I gave up worrying for lent. I wasn't going to give up anything this year, but then I was on facebook and I happened to see a comment from a guy who said he was giving up paying the mortgage and going to work. Obviously, that was a joke, but it inspired me to quip back. "Great idea, I think I'll give up worrying." And then I was struck by a bolt of lightning. What if I really did give up worrying for lent? Of course, a life without worry is impossible. But what if you just gave yourself permission not to do it for a set period of time? Anything stressful happens and you just say, well, fuck it, I'm not allowed to worry right now. And maybe I finish lent with the realization that worry has been accomplishing nothing in my life, that I can let go of it and still function in the world. That I can have a problem, and I can seek a solution to that problem, without obsessively worrying over it.
I think we all (or at least I) go around with the impression that worry is somehow necessary to life, that it keeps you safe and keeps you moving and looking for solutions. I mean, only acid-crazed hippies who live on the beach and root through dumpsters for food don't worry, right? Worry is what separates us from the apes — and the losers. But I think the reality is that all it does is weigh us down. I can not sleep and piss and moan and work myself into a state about how tired I'm going to be tomorrow. Or I can just sit here quietly and say, well, my body doesn't want to sleep. So let's write that rambling nonsensical blog post I've been meaning to put up. So I have a chronic insomnia problem. So fucking what. More time for reading, writing bullshit on the internet, medidating. Ha! Take that, insomnia.

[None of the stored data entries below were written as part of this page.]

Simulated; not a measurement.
{"formula": "Na2Mg2FeH8", "space_group": "Pbam", "property": "Seebeck coefficient against doping and temperature", "of": {"carriers": "electrons"}, "method": {"name": "Boltzmann equation at a constant relaxation time, on HSE06's bands with spin–orbit coupling, as our own script fitted them to its levels and r²SCAN's", "program": "The DFT code and BoltzTraP2 26.3.1", "known_error": "In our only tests with gaps over 1 eV in r²SCAN, on three oxides and TiCoSb, whose gaps reach 2.2 eV, it fell short of all 14 measured coefficients, typically by a third."}, "notes": ["BoltzTraP2 interpolated the bands from 163 k-points that symmetry leaves distinct, and misses further points near the edges by about 1 meV.", "Each mass is that of one parabolic band with as many electrons and the same conductivity or Seebeck coefficient.", "The values without an axis are for grains of all orientations side by side.", "While one sign of carrier conducts, the coefficient depends on how the relaxation time changes with energy, and not on its length. The second set of values has scattering in proportion to the density of states, which in doped crystals missed measurements by more, nearly always falling short, and sometimes had the wrong sign.", "Doping only moves the Fermi level in the static crystal's bands, which is crude at 10²¹ per cm³. Phonon drag and polarons are left out, and whether the crystal can be so doped or so heated isn't calculated.", "The remaining notes are on the crystal's structure and ground state.", "The gap in r²SCAN is typically 20 to 30% too narrow, by our tests."], "caution": "Some of these results are doubtful; see the notes after them.", "values": {"net_doping_per_cm3": [1e+18, 1e+19, 1e+20, 1e+21], "seebeck_coefficient_microvolt_per_K": {"300 K": [-524, -330, -172, -65], "600 K": [-660, -462, -274, -114], "900 K": [-723, -525, -330, -152]}, "seebeck_coefficient_with_scattering_by_density_of_states_microvolt_per_K": {"300 K": [-427, -234, -73, -42], "600 K": [-550, -353, -173, -71], "900 K": [-628, -431, -242, -98]}, "seebeck_coefficient_by_axis_microvolt_per_K": {"a": {"300 K": [-512, -319, -161, -60], "600 K": [-645, -448, -260, -104], "900 K": [-709, -511, -316, -140]}, "b": {"300 K": [-518, -324, -162, -74], "600 K": [-657, -460, -274, -135], "900 K": [-735, -537, -344, -172]}, "c": {"300 K": [-556, -363, -202, -70], "600 K": [-686, -488, -296, -120], "900 K": [-740, -542, -345, -159]}}, "conductivity_over_relaxation_time_1e18_per_ohm_m_s": {"300 K": [0.037, 0.36, 3.5, 30], "600 K": [0.033, 0.33, 3.2, 29], "900 K": [0.03, 0.3, 3.0, 27]}, "conductivity_over_relaxation_time_by_axis_1e18_per_ohm_m_s": {"a": {"300 K": [0.067, 0.66, 6.0, 45], "600 K": [0.054, 0.53, 5.1, 42], "900 K": [0.046, 0.46, 4.5, 38]}, "b": {"300 K": [0.017, 0.17, 1.6, 12], "600 K": [0.014, 0.14, 1.4, 13], "900 K": [0.013, 0.13, 1.3, 13]}, "c": {"300 K": [0.026, 0.26, 2.9, 33], "600 K": [0.03, 0.31, 3.1, 32], "900 K": [0.031, 0.31, 3.1, 30]}}, "fermi_level_above_the_conduction_band_bottom_eV": {"300 K": [-0.08, -0.02, 0.06, 0.2], "600 K": [-0.24, -0.12, 0.01, 0.19], "900 K": [-0.43, -0.25, -0.07, 0.16]}, "conductivity_mass_in_electron_masses": {"300 K": [0.77, 0.77, 0.8, 0.94], "600 K": [0.86, 0.86, 0.88, 0.98], "900 K": [0.94, 0.94, 0.95, 1.0]}, "seebeck_mass_in_electron_masses": {"300 K": [1.3, 1.3, 1.6, 2.2], "600 K": [1.8, 1.8, 1.9, 2.1], "900 K": [2.0, 2.0, 2.0, 2.1]}, "highest_power_factor_over_relaxation_time_1e10_W_per_m_K2_s": {"300 K": 14, "600 K": 39, "900 K": 63}, "doping_at_that_power_factor_per_cm3": {"300 K": 5e+20, "600 K": 7e+20, "900 K": 1e+21}, "seebeck_coefficient_at_that_power_factor_microvolt_per_K": {"300 K": -99, "600 K": -139, "900 K": -152}, "with_a_coefficient_of_at_least_100_microvolt_per_K": {"highest_power_factor_over_relaxation_time_1e10_W_per_m_K2_s": {"300 K": 14}, "doping_at_that_power_factor_per_cm3": {"300 K": 4e+20}, "seebeck_coefficient_at_that_power_factor_microvolt_per_K": {"300 K": -100}}, "gap_of_these_bands_eV": 4.03}, "structure": {"cell": {"a": 5.243, "b": 10.894, "c": 4.435}, "sites": [["Na", "4g", 0.0007, 0.3598, 0], ["Mg", "4h", 0.0371, 0.129, 0.5], ["Fe", "2a", 0, 0, 0], ["H", "4g", 0.0336, 0.1454, 0], ["H", "4h", 0.1449, 0.7191, 0.5], ["H", "8i", 0.216, 0.9882, 0.2436]], "relaxed_in": "r²SCAN", "starting_structure": "a calculated one from the Materials Cloud three-dimensional crystals database, as copied in the data set Massive Atomic Diversity"}, "ground_state": {"method": "r²SCAN", "program": "dft", "energy_above_hull_meV_per_atom": 0, "magnetic_order": "none"}, "notes_on_the_results": {"notes": ["The bands are r²SCAN's, corrected by a fit to HSE06's own levels at 38 k-points. Near the edges the fit misses a point that is left out of it by about 8 meV, on average.", "The bands have a gap of 4.03 eV, against a gap of 2.35 eV in r²SCAN with spin–orbit coupling.", "Within 0.3 eV of their bottom, the conduction bands have minima at Γ (one valley), at the zone-boundary point k = (0.5, 0.5, 0.5) (one valley, shared by 2 bands, 0.07 eV higher) and at the zone-boundary point k = (0, 0, 0.5) (one valley, 0.18 eV higher). Here k is in the reciprocal axes of the conventional cell. Valleys with a barrier of under 15 meV between them count as one.", "The highest power factor is sought among the dopings of 10¹⁷ to 10²¹ per cm³ that give the coefficient the carriers' own sign, and leave the Fermi level within 0.5 eV of the gap. At 900 K it is still rising at one of those limits. At 300 K its coefficient is under 100 μV/K in size, so the carriers' own conduction of heat would leave a poor thermoelectric."]}, "run_times": {"this_property": ["r²SCAN+SOC single point with band energies, 6 runs (26 atoms, 48 k-points): from 15 s (bands at 16 k-points) to 46 s (bands at 114 k-points) on 16 vCPUs (Intel Xeon), summing to 2.6 min.", "Gaussian-process model of a hybrid's correction to the bands, 3 runs: 1 to 2 s each on 4 vCPUs (AMD EPYC), summing to 4 s.", "HSE06+SOC single point with band energies, 2 runs (26 atoms, 18 k-points, light settings): 2.6 min (bands at 12 k-points) and 3.5 min (bands at 18 k-points) on 16 vCPUs (Intel Xeon).", "BoltzTraP2, band interpolation and Boltzmann transport (26 atoms, 10 bands, 163 irreducible k-points): 5 s on 4 vCPUs (AMD EPYC).", "BoltzTraP2, band interpolation and search for valleys (26 atoms, 10 bands, 163 irreducible k-points): 3 s on 4 vCPUs (AMD EPYC).", "Together these used 2.3 vCPU-hours."]}}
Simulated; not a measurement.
{"material": "amorphous Ta₇₁Zr₁₈Al₆Si₅ oxide", "nominal_atomic_percent": {"Al": 1.8, "O": 69.92, "Si": 1.5, "Ta": 21.35, "Zr": 5.41}, "how_its_cells_were_made": "The learned potential PET-MAD-S 1.6 cooled 6 melts of about 102 atoms (starting temperature 4200 to 4400 K) at 92 to 96 K/ps, with its pressure corrected to DFT's, to 45% of their starting temperature, and then to 300 K in a few ps. VASP, in r²SCAN+rVV10 without spin, then relaxed each glass's atoms and volume at 0 K. Springs kept the hot anions from pairing. So fast a quench leaves more disorder than a real glass has, and the composition may really crystallise or unmix.", "cell": "Number 2 of 6. One cell's values scatter about the glass's.", "atoms_in_the_cell": {"Al": 2, "O": 72, "Si": 2, "Ta": 22, "Zr": 5}, "structure": {"method": "A learned potential's quench, last relaxed in r²SCAN+rVV10 by our DFT code.", "cubic_cell_side_angstrom": 11.214, "positions_angstrom": {"Al": [[6.35, 8.99, 8.95], [1.32, 4.5, 1.45]], "O": [[8.07, 5.03, 0.27], [6.79, 9.37, 10.78], [9.82, 0.23, 3.42], [3.04, 6.1, 4.89], [0.51, 9.63, 4.42], [2.3, 10.36, 9.02], [4.0, 1.76, 2.84], [6.74, 7.24, 8.62], [10.01, 9.06, 8.12], [5.64, 3.82, 0.53], [2.13, 5.83, 0.4], [11.17, 7.64, 10.53], [9.17, 3.03, 2.32], [7.24, 2.6, 6.56], [2.93, 3.54, 1.07], [10.76, 0.18, 9.01], [0.87, 2.72, 1.83], [10.05, 6.68, 3.72], [7.16, 4.0, 9.1], [1.29, 7.87, 8.05], [4.03, 7.0, 7.67], [10.71, 0.21, 6.51], [1.94, 9.56, 0.93], [7.97, 6.84, 5.76], [11.11, 8.48, 2.05], [0.1, 4.89, 5.51], [1.49, 4.87, 3.14], [8.67, 4.26, 5.09], [3.26, 9.19, 3.78], [4.99, 5.48, 9.8], [2.12, 7.52, 2.36], [5.83, 0.47, 7.39], [5.99, 8.95, 7.03], [2.74, 2.97, 4.83], [5.48, 8.19, 2.31], [1.54, 0.26, 2.81], [3.47, 9.66, 6.76], [10.98, 4.99, 0.82], [8.54, 0.06, 10.87], [11.07, 2.97, 9.77], [7.37, 10.23, 2.04], [5.36, 7.32, 4.89], [2.73, 8.08, 10.33], [5.82, 5.28, 6.82], [7.55, 1.38, 4.08], [8.42, 10.69, 5.91], [5.29, 3.17, 4.75], [4.91, 10.76, 0.65], [4.88, 2.97, 8.08], [6.95, 1.65, 1.39], [0.09, 2.09, 4.21], [8.98, 9.01, 3.81], [6.45, 6.88, 0.11], [6.24, 1.19, 9.96], [4.3, 0.77, 5.2], [1.64, 2.11, 8.09], [10.69, 0.96, 0.74], [2.65, 0.88, 0.09], [10.18, 6.6, 6.98], [2.29, 4.57, 7.16], [6.21, 10.17, 4.61], [8.58, 1.34, 8.49], [1.88, 0.44, 5.84], [6.97, 4.08, 2.99], [2.86, 4.2, 9.73], [7.67, 10.03, 8.53], [8.82, 2.82, 10.95], [4.62, 9.29, 9.31], [8.61, 7.64, 1.69], [0.18, 5.37, 9.03], [4.34, 5.87, 1.82], [9.0, 6.27, 9.48]], "Si": [[9.74, 8.0, 2.8], [4.08, 2.15, 4.44]], "Ta": [[7.1, 5.81, 9.87], [5.12, 10.56, 6.16], [1.64, 9.39, 2.92], [9.81, 1.29, 10.3], [1.44, 7.62, 0.44], [0.36, 0.31, 4.84], [9.07, 10.8, 7.7], [10.69, 7.4, 8.6], [7.42, 3.49, 1.3], [7.95, 10.61, 3.99], [1.88, 4.68, 4.9], [2.49, 1.67, 1.71], [4.12, 4.89, 0.3], [10.45, 1.78, 2.46], [3.09, 8.5, 8.22], [6.92, 8.37, 1.21], [1.36, 3.88, 8.73], [9.63, 5.83, 5.34], [6.69, 0.16, 0.26], [7.19, 3.05, 4.73], [6.58, 2.25, 8.33], [6.26, 7.08, 6.45]], "Zr": [[3.35, 10.19, 10.79], [4.0, 7.25, 3.38], [4.22, 4.87, 7.96], [9.94, 4.62, 10.5], [1.24, 0.28, 7.78]]}}, "density": {"method": "The volume that VASP's r²SCAN+rVV10 gave after the learned potential's quench.", "known_error": "It was 4% from the measured density (root mean square) in 45 oxide glasses and dense films.", "g_per_cm3": 6.71}, "thermal_conductivity": {"method": "Calculated by the harmonic theory of Allen and Feldman, in r²SCAN+rVV10 without spin, by our plane-wave PAW DFT code. That relaxed the cell's atoms again at its volume, to 0.003 eV/Å, and found its force constants by perturbation theory, at 500 eV and Γ. They were interpolated to 4×4×4 wavevectors, with the long-ranged forces of the Born charges. A mode's diffusivity sums its couplings to the others by the heat flux, and we gave that sum's delta function a Gaussian's standard deviation of 1.1 meV, which is four spacings of the lower half of the modes. The modes have Bose–Einstein statistics, and the structure is frozen at every temperature. Anharmonicity, the long free paths of sound waves, any electrons' heat and a film's interfaces are left out.", "known_error": "It usually reads low, and it failed its check on films. For about 55 bulk oxide glasses at room temperature, it gave a median 0.8 of the measured value, and 0.65 to 1.1 for eight in ten. About a quarter of those were measured as diffusivities, which we multiplied by our own heat capacities. For 19 oxide and nitride films the median was 0.8 too, but that range was 0.5 to 1.6, and it predicted the changes between one laboratory's films no better than assuming none. In–Zn and In–Ga–Zn oxides read 0.45 to 0.75, and no oxide of Hf or Zr could be checked. Other temperatures are nearly unchecked, and the cold values can be much lower still, as Si₃N₄'s was at 100 K.", "at_300_k_w_per_m_k": 0.759, "along_x_y_and_z_at_300_k_w_per_m_k": [0.799, 0.716, 0.761], "by_temperature_w_per_m_k": {"100 K": 0.404, "150 K": 0.541, "200 K": 0.637, "250 K": 0.707, "300 K": 0.759, "400 K": 0.827, "500 K": 0.868, "600 K": 0.893}}, "dielectric_response": {"method": "Perturbation theory in r²SCAN+rVV10 by our DFT code, on a shifted 2×2×2 mesh, with the ions' part from the harmonic modes at Γ. One soft mode can dominate that part in a cell.", "known_error": "These weren't themselves checked against measurements. In 356 oxide cells both constants were a median 2% above those of a method in VASP, whose static constant erred by about 25% against measured oxides. That one was 1.6 to 1.8 times too high for five of nine films with much La or Zr, and only 0.4 to 0.6 of the four highest measured constants, those of Nb₂O₅, SrTa₂O₆, LaLuO₃ and a bismuth borate.", "electronic_dielectric_constant": 4.12, "static_dielectric_constant": 19.3, "mean_born_charges_e": {"Al": 3.4, "O": -2.46, "Si": 4.23, "Ta": 6.18, "Zr": 5.18}}, "run_times": ["r²SCAN+rVV10 relaxation, perturbation theory with a field and Allen–Feldman sums in our DFT code (103 atoms): 591 s on 16 vCPUs (AMD EPYC)."]}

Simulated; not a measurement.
{"formula": "PuPd2GeSi", "space_group": "I4mm", "property": "magnetic ground state among collinear orders", "method": {"name": "r²SCAN", "program": "dft", "known_error": "On compounds of Ce, Yb and the actinides in our tests, it told rightly whether a magnet has a net moment or is an antiferromagnet in 29 of 41, and gave moments to 30 of 43 that have no magnetic order."}, "notes": ["The moments are spins alone, and a site's is that within a sphere whose radius is about 0.4 of its atom's shortest bond.", "The values with spin–orbit coupling rest on a further run, with no atom moved and the spins started along c. All the others leave it out. A small change in an actinide's spin doesn't show that the coupling matters little.", "A partly filled 5f shell has several states in r²SCAN, and a calculation can end in one that is up to 0.1 eV per atom above the lowest, with another gap and another ranking of the magnetic orders. In our tests, r²SCAN's volumes for metals with moments on plutonium ran from 6% too small to 10% too large.", "The moments on plutonium are the spins alone, without the orbital moment, which opposes the spin and is usually as large or larger. The real moments on plutonium, and their order, may be quite different, and in many such metals they vanish. With five 5f electrons plutonium's real moment is about 1 μB at most, and with six it is zero, so a larger spin here doesn't mean a larger real moment.", "The fillings of the 5f orbitals in these states weren't compared, so some of the difference between them may not be a coupling of the spins.", "DFT can miss strong correlation in the 5f bands of plutonium, so the real states at the Fermi level may be quite different.", "r²SCAN can give a metal moments that are too large, or that the real one lacks, and can choose the wrong order."], "caution": "Some of these results are doubtful; see the notes after them.", "values": {"magnetic_order": "antiferromagnetic", "kind_of_order_is_decided_in_this_method": true, "net_moment_μB_per_formula_unit": 0.0, "site_moments_μB": {"Pu": [4.98, -4.98]}, "with_spin_orbit": {"sizes_of_spin_moments_μB": {"Pu": 4.74}}, "without_it_on_the_same_k_points": {"sizes_of_spin_moments_μB": {"Pu": 4.98}}, "list_of_orders_from_another_structure_or_filling": [{"order": "the ground state's order (spins opposed in half of the Pu–Pu pairs at 4.19 Å, half at 5.89 Å and all at 5.93 Å)", "energy_meV_per_magnetic_atom": -65}, {"order": "spins opposed in none of the Pu–Pu pairs at 4.19 Å, all at 5.89 Å and none at 5.93 Å", "energy_meV_per_magnetic_atom": -48}, {"order": "spins opposed in all of the Pu–Pu pairs at 4.19 Å, half at 5.89 Å and none at 5.93 Å", "energy_meV_per_magnetic_atom": -34}, {"order": "parallel spins", "energy_meV_per_magnetic_atom": 0}]}, "structure": {"cell": {"a": 4.201, "c": 10.155}, "sites": [["Pu", "2a", 0, 0, 0], ["Pd", "4b", 0, 0.5, 0.2445], ["Ge", "2a", 0, 0, 0.3866], ["Si", "2a", 0, 0, 0.6218]], "relaxed_in": "r²SCAN", "starting_structure": "a guess, made by putting other elements into another crystal's structure, and relaxing or resizing it with learned potentials"}, "ground_state": {"method": "r²SCAN", "program": "dft", "energy_above_hull_meV_per_atom": 0}, "notes_on_the_results": {"notes": ["By their coarse meshes of k-points, the list's energies can be several meV off.", "Spins are opposed in half of the Pu–Pu pairs at 4.20 Å and in half at 5.88 Å. The spins form alternating (101) layers, 3.9 Å apart.", "This is the lowest state found from four collinear starts. The list's distances and energies, per Pu, are from rougher runs with fewer k-points, on the structure to which parallel spins first relaxed. With the two compared states relaxed and with the full k-points, this state lies 25 meV per Pu below parallel spins.", "Parallel spins gain 58 meV per Pu by a distortion that changes the crystal's symmetry, to which an opposed order led, and the comparison allows for that. Much of that gain may come from another filling of the f orbitals, and not from the atoms' moves.", "In its magnetic order, a distortion strains the crystal by up to 0.4% and shifts atoms by up to 0.03 Å, which is averaged out in the structure that is given.", "The list is from before parallel spins gained 58 meV per Pu, so its differences hold much of that gain, and aren't couplings of the spins."]}}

Obviously, I'm not achieving my goal entirely because I would probably be sleeping right now if I hadn't allowed worries about whether I was going to be able to sleep to creep in. But I'm doing my best. And tomorrow, I plan to have a little ceremony wherein I release my worries to the universe, and I'm planning to write about it here and even include a photograph (my first blog photograph!) of my silly little ritual. But it's only silly if you believe it is, so I think I'll call it a Profound and Life Changing Ritual.
OK, this is becoming less coherent by the minute so I'm going to cut it off here. It is paining me not to have a pithy ending, but the harder I try for one the more addled I begin to sound. So I ... (gets pulled offstage by giant hook.)